A few years ago, Wine Folly published a very nice subway-style infographic that characterizes aspects of wine reviews into twelve categories: body, yeast, style, tannin, acidity, alcohol, spice, fruit, flower, herb, oak, and inorganic. I was curious to know whether unsupervised machine learning could learn to create clusters of semantically similar terms. For instance, could it learn that plum and cherry or tight and flabby are terms used in similar linguistic contexts?
I used a standard deep learning technique (word2vec) to learn how wine descriptors were used in these reviews and a popular dimensional reduction and visualization technique (t-SNE) to illustrate the semantic association among those terms. Machine learning did indeed learn to make sensible clusters and associations, although nowhere near the idealized structure and clarity of wine folly’s scheme.
The data set: I took more than 157,000 wine reviews from Wine Spectator, Wine Enthusiast Magazine, and a US online wine merchant and prepared them for natural language processing. Reviews were switched to lower case and punctuation and english stopwords were removed. I then used a WordNet Lemmatizer to introduce some standardization. (Lemmatizers convert words to a single canonical version; for instance, plurals are converted to their singular version, bottles → bottle.) However, I deliberately did not use a stemmer, which is a more common operator, as I wanted the output terms to be readable. (Stemmers are more aggressive than lemmatizers and remove word endings to leave a stem. While some stemmed words are still english words, many are not, such as delicious → delici.)
As the final step of processing, these 150k reviews were concatenated into a single list of ~8 million words such as
With stopwords and punctuation removed, this stream is no longer english but instead is a concentration of terms in which the associations among the key terms is maintained.
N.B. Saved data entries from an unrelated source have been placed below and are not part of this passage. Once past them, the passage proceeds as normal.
Calculated properties

Compound, System, Method, Remark, Result
non-crystalline In–Ga–Zn oxide with [In]:[Ga]:[Zn] = 1:2:1, "Ga atom (neighbours O at 1.86, 1.87 and 1.94 Å; H at 2.19 Å; nearest metal Zn at 2.72 Å; 1.88 Å from the defect) with the most spin in its sphere at an O vacancy holding one H (charge 0; as H on metal; the missing O was bonded to 2 In and 1 Ga; nearest metals Zn at 1.7 Å, Ga at 1.9 Å, In at 2.4 Å, In at 2.5 Å and In at 3.8 Å)", LAK on r²SCAN geometries, a learned potential made the glass; it may ionize in a larger cell; this form is never the stable one in HSE06, net s spin on the atom (in its PAW sphere) 0.136 electrons; net p spin on the atom (in its PAW sphere) 0.095 electrons; net d spin on the atom (in its PAW sphere) 0.002 electrons
"amorphous MoO3, OH coverage 4.1 nm⁻² (native MoOx model)", "reaction HfCp2Me2 → Hf(C5H5)2Me* + Me* (HfCp2Me2 = bis(cyclopentadienyl)dimethylhafnium), 1.46 nm² surface unit cell, gas-phase pressure of 10 Pa", transition-state theory on r²SCAN+rVV10, "this method missed its lab check on sticking probabilities; an upper limit; from a constrained structure, not a true saddle; one patch of a glass that a learned potential made; with estimated vibrations", "log10 of the net rate per site in s⁻¹, ignoring competing reactions (150 °C) -3.9; log10 of the net rate per site in s⁻¹, ignoring competing reactions (250 °C) -3.5; log10 of the net rate per site in s⁻¹, ignoring competing reactions (350 °C) -3.3; log10 of the net rate per site in s⁻¹, ignoring competing reactions (450 °C) -3.1"
SiH3OC(CF3)(CHC(CF3)(O))/Cu(111), -, rev-vdW-DF2, -, zero-point energy change on adsorption -0.07 eV; net Bader charge on the adsorbate -1.02 e; work function change on adsorption (one adsorbate per 1.41 nm²) -0.02 eV; highest harmonic wavenumber of the adsorbate 3086 cm-1
gas-phase reaction HfCpCl3 + cyclo[NHSiH2NHSiH2] → Hf(NHSiH2NHSiH2Cl)CpCl2, second reactant: a molecular model of a silazane ring of two Si; surface modeled: silicon nitride, ωB97X-D3(BJ), a structure keeps a stray imaginary mode, Si-N distance (reacting bond in the second reactant) 1.73 Å; Si-N Mayer bond order (reacting bond in the second reactant) 1.05; Hirshfeld charge on the Si at the reaction site in the second reactant 0.42 e
reaction Ir(Cp)* + H* → Ir* + CpH* on Ir(211), -, optB88-vdW//rev-vdW-DF2, the same calculation in rev-vdW-DF2 missed its lab check; the saddle is mainly another motion than the bond's breaking, activation barrier from the separately adsorbed reactants 1.50 eV
the aqueous reaction Si(OH)2(CH3)(OSiH3) + HF → CH4 + SiF(OH)2(OSiH3), "undissociated molecules at 1 mol/L in pure water, no explicit solvent", PBE0-D3(BJ)/SMD//B3LYP-D4, checked against only a few measurements; the continuum hydrates HF too weakly, Gibbs energy of reaction at 25 °C -125.2 kJ/mol
"O adsorbed on clean Al(111), coverage 4.8 nm⁻²", A = 0.83 nm² per surface cell, r²SCAN+rVV10, -, number of broken back bonds in the cell 0.0
Zn (single atom) / free-standing pristine 1L 1H-WS2, transition state for permeation through the layer, r²SCAN+rVV10, -, deformation energy of the sheet 7.57 eV
BHF* dissociation to BH* + F* at the (111) surface of molybdenum, -, r²SCAN+rVV10//rev-vdW-DF2, the same calculation in rev-vdW-DF2 missed its lab check, activation barrier from the adsorbed reactant 0.39 eV
an O vacancy near the interface of Hf0.5Zr0.5O2/SiO2 on Si(001), "0.1 Å into the amorphous SiO2 from interface 2, the first interface of SiO2 with Hf0.5Zr0.5O2, total charge 0, reaction: the O vacancy + H2 → 2 H on its cations", r²SCAN+rVV10, one path at one site in one model; not checked against measurements, forward barrier 0.32 eV; reverse barrier 2.47 eV; reaction energy (final less initial state) -2.14 eV
perovskite SrTiO3 with 1 Mg for Sr in 8 formula units, "stress-free, space group Amm2", DFT (LDA), not checked against measurements, theoretical band gap 2.16 eV
Cu interstitial at the (10-12) twin boundary in WC-type TaN, "optimal segregation site, A = 0.69 nm² per solute atom", DFT (r2SCAN), -, shortest Cu-N distance from the solute 1.94 Å; shortest Cu-Ta distance from the solute 2.35 Å; Bader charge of the Cu solute -0.98 e; Hirshfeld magnetic moment of the Cu solute 0.00 μB; Voronoi volume of the Cu solute 12.7 Å³
reduced-density amorphous InGaZnO4 (ρ = 5.24 g cm⁻³), "O atom (bonded to 2 In and 2 Zn at 1.99 to 2.25 Å), sample 5, generated by quenching, no defect introduced", r²SCAN with semicore states, such values missed their lab check; a learned potential made the glass, quadrupole coupling C_Q of ¹⁷O -1.90 MHz
Si-O bond-breaking step in wet etching of low-k SiCOH (modeled by the Si(CH3)2(OH)-OSi(OH)3 cluster) by HF in water, "explicit solvation by 3 further H2O, 1 mol dm⁻³ etchant, by an associative mechanism", LC-ωPBE-D3(BJ)/SMD//B3LYP-D4, this method missed its lab check, "Gibbs energy of the reactant complex relative to the separated reactants (25 °C) 13.6 kJ/mol; Gibbs energy of the first transition state relative to the separated reactants (Si-F forms, 25 °C) 88.1 kJ/mol; Gibbs energy of the intermediate relative to the separated reactants (adduct, 25 °C) 72.6 kJ/mol; Gibbs energy of the second transition state relative to the separated reactants (Si-O breaks and H transfer, 25 °C) 81.3 kJ/mol; Gibbs energy of the product complex relative to the separated reactants (25 °C) 14.5 kJ/mol"
"stack of α-In2Se3 (fourfold side up), α-In2Se3 (fourfold side down) and α-In2Se3 (fourfold side down) (bottom to top) in AcBbA BaAcB AbBcA stacking", "registry given bottom first, anions in caps", r²SCAN+rVV10, "not checked against measurements; rough, as the gap is nearly or fully closed", share of the conduction band minimum on layer 2 from the bottom 52 %; share of the conduction band minimum on layer 3 from the bottom 5 %
clean Ru(0001) surface, "HfCl4 adsorbed on a full inhibitor layer of pivalic acid (bound by tBuCOOH → C5H9O2* + ½ H2; 3.8 per nm²), less one molecule per cell,, 1.57 nm² surface unit cell, gas-phase pressure of 10 Pa", transition-state theory on r²SCAN+rVV10, not checked against measurements; it binds more strongly between the inhibitors; with estimated vibrations, "log10 of the equilibrium fractional coverage by the intact molecule, ignoring reactions (250 °C) -8.1"
amorphous SiO2 with a surface OH density of 4.1 nm⁻², "C atom (in C3H8HfN; bonded to 2 H, N and C) of the adsorbed product of the step O-H* + (O)2Hf(NEtMe)2* → (O)3Hf(NEtMe)* + HNEtMe (earlier: Hf(NEtMe)4 binds at O-H and loses NEtMe as HNEtMe, then the grafted group loses NEtMe as HNEtMe to another O-H), surface coverage 0.69 nm⁻²", r²SCAN+rVV10, "one small patch, and a learned potential made the glass; the surface is metastable, as it has a lower form; the product may have lower forms", bond length C-H 1.10 Å; bond length C-N 1.46 Å; bond length C-C 1.52 Å; height above the adsorbate-free surface's top heavy atom 2.8 Å
neutral In atom interacting with a neutral Xe atom in vacuum, "state: lowest found, energy reference: free atoms", scalar-relativistic LDA, not checked against measurements, interaction energy (1.4 Å apart) 60.46 eV; interaction energy (1.5 Å apart) 42.20 eV; interaction energy (1.6 Å apart) 29.68 eV; interaction energy (1.8 Å apart) 14.80 eV; interaction energy (2 Å apart) 7.361 eV; interaction energy (2.2 Å apart) 3.585 eV
decomposition of surface-bound CH2CHCHC to CHCHCHC* and H* on Ru/Si-terminated CsCl-type RuSi (110), -, RPBE//rev-vdW-DF2, not checked against measurements, reaction energy (each species adsorbed separately) 0.64 eV
the reaction CH2NH2* → CHNH2* + H* on W(110), -, rev-vdW-DF2, not checked against measurements, reaction energy (each species adsorbed separately) -0.42 eV
gas-phase dissociative ionization e⁻ + WO2(OMe)2 → WO2(OMe)⁺ + OCH3 + 2 e⁻, -, ωB97M-V//ωB97X-D3(BJ), not checked against measurements, thermochemical threshold energy at 0 K 13.38 eV
one Se atom on free-standing graphene with a six-atom hole (one ring) whose 6 rim atoms are replaced by N, at its deepest site, r²SCAN+rVV10, -, distance from the sheet's mid-plane 0.00 Å; Bader charge of Se 0.87 e; magnetic moment in the PAW sphere of Se 0.02 μB; shortest distance from the guest Se to the sheet's N 1.99 Å; largest displacement of an atom of the sheet 0.09 Å
intermediate in the aqueous oxidation of the Si-Si bond of Si(OH)F2-SiH3 (a cluster model of silicon) by peracetic acid, "3 further explicit waters, etchant at 1 mol/L, multistep oxidation; at this point: adduct", B3LYP-D4/C-PCM, -, Si-Si distance (bond to the leaving group) 2.362 Å
"gaseous AlC6H16NO, the monomer of Al2(dmae)2(Me)4", "from the crystal with space group Pccn, 4 formula units per primitive cell, hypothetical packing copied from the In analogue", rev-vdW-DF2, -, dipole moment 5.10 D; lowest harmonic wavenumber 56 cm-1
"bare Si0.5Ge0.5(100), with buckled dimers (p(2×2))", "recoil ejection of Si from the surface, kick along the outward normal to the Si atom, which has 2 Si-Ge and 1 Si-Si bonds to the surface and lies 0.90 Å below the highest atom, 1.22 nm² cell at 0 K, one trajectory after a recoil of 6.718 eV", r²SCAN molecular dynamics, -, magnetic moment within the Si's atomic spheres (at 88.49 fs) 0.52 μB; magnetic moment within the Si's atomic spheres (at 116.31 fs) 0.55 μB; magnetic moment within the Si's atomic spheres (at 156.06 fs) 0.56 μB
S-substitutional Br in freestanding ML 1T-PtS2, -, hybrid DFT (HSE06), "a hybrid suits the metal reservoir poorly; a lower bound, as the guest's own compounds aren't counted; not checked against measurements", "formation energy when neutral (Pt-rich, with Br from solid Br) 0.19 eV; formation energy when neutral (S-rich, with Br from solid Br) 0.90 eV"
aqueous cleavage of the Si-O bond of Si(OSiH3)(OH)2-OSiH3 (a cluster model of SiO2) by water (helped by NH4⁺), "explicit solvation by 3 further H2O, 1 mol dm⁻³ etchant, by an associative mechanism", PBE0-D3(BJ)/SMD//B3LYP-D4, "this method missed its lab check; in ωB97M-V/SMD it lies below a neighboring minimum, so is no barrier from that side", "Gibbs energy of the first transition state relative to the separated reactants (Si-O forms, 25 °C) 67.8 kJ/mol; Gibbs energy of the third transition state relative to the separated reactants (H transfer, 25 °C) 78.3 kJ/mol"
gas-phase dissociative electron attachment e⁻ + GeCl2(NEt2) → GeCl2⁻ + NEt2, -, PBE0-D3(BJ)//ωB97X-D3(BJ), not checked against measurements, thermochemical threshold energy at 0 K -0.25 eV
unimolecular decomposition TaCl4(OSiH3)⁻ → Cl⁻ + TaCl3(OSiH3) in vacuum, -, ωB97M-V//ωB97X-D3(BJ), not checked against measurements, dissociation energy at 0 K 2.63 eV
the aqueous cleavage of the Si-Si bond of Si(SiH3)2(OH)-SiH3 (a cluster model of silicon) by F⁻ with NH4⁺, "3 further explicit waters, etchant at 1 mol/L, its parts already together, an alternative to the lowest path found, direct path with no adduct", ωB97M-V/C-PCM//B3LYP-D4, "this method missed its lab check; rough, as a constrained structure stands in for a saddle", Gibbs energy barrier at 25 °C (largest rise from the reactants or any minimum reached first) 79.5 kJ/mol
splitting of chemisorbed PH2 into adsorbed PH and a hydrogen adatom on Al-terminated θ-CuAl2(001), -, RPBE//rev-vdW-DF2, not checked against measurements, reaction energy (each species adsorbed separately) -0.39 eV
gaseous Mo(C2H5)F4, -, ωB97M-V//ωB97X-D3(BJ), -, ground-state spin multiplicity 2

The model: I used word2vec to learn the embeddings. This is a high dimensional representation of words or symbols so that terms that are used similarly―e.g. “tangerine” and “grapefruit” which are both citrus descriptors―are close to each other in that space. In other words, it learns the context of words. I then used a dimensional reduction technique called t-SNE to project those embeddings into two dimensions.
I used Tensorflow’s word2vec basic example which took about 10 minutes to train on a Macbook Air with just 8Gb RAM. While I experimented with a number of the parameters, I ended up using all of their defaults. That example code ends with a t-SNE visualization. Again, while I experimented with the parameters, I ended up using the default perplexity = 30. (There is a nice visual overview of the effect of the perplexity parameter from the Google Brain team here.)The results: the plot above shows the final visualization plotting 600 terms. As can be seen in this high-level view, it is not highly clustered. This was true scanning across the range of perplexity values. However, if we zoom in, we find that it captured many interesting associations.
First, there are several clusters of numbers. One cluster contains 1–14, another 15–100. Interestingly, there are two clusters of years. One contains 2001–2014 thus capturing the past vintage of the wine; in fact vintage and release are both adjacent to that group. Another cluster contains 2015–2025 and so captures future dates of when the wine should be stored or drunk.
In another area, we find a set of common descriptors. In the top right, we find citrus descriptors (nectarine, grapefruit, lemon, lime etc). Nearby are flowery and herbaceous terms: lavender, rose, herb, flower, violet. To the left are dark berries: blackberry, cassis, plum, and cherry. Below are coffee, chocolate and more earthy terms such as mocha, espresso, chocolate, tobacco, leather, and smoke.
In other areas, profile, nose, aromatics, aroma and scent are adjacent terms.
Below, we find terms that describe the character and feel of the wine. At right, we have terms such as crisp, light, and bright. Left of center we have bold, intense, and dense. Elsewhere polished, balanced, and silky.
The figure is peppered with these sensible and reasonable associations although it is interspersed with associations that are not meaningful or obvious. It does manage to capture some aspects of the clusters from the Wine Folly chart, such as subsets of their fruit, spice, acidity, and flower groups, often in detail. This is crudely illustrated below, where pink maps to Wine Folly’s categories and blue represents other groupings. It even managed to associate enjoy and drinking. Who can argue with that?
I don’t know about you but I find this model fairly impressive from 10 minutes training on an underpowered laptop with just a 2 layer network.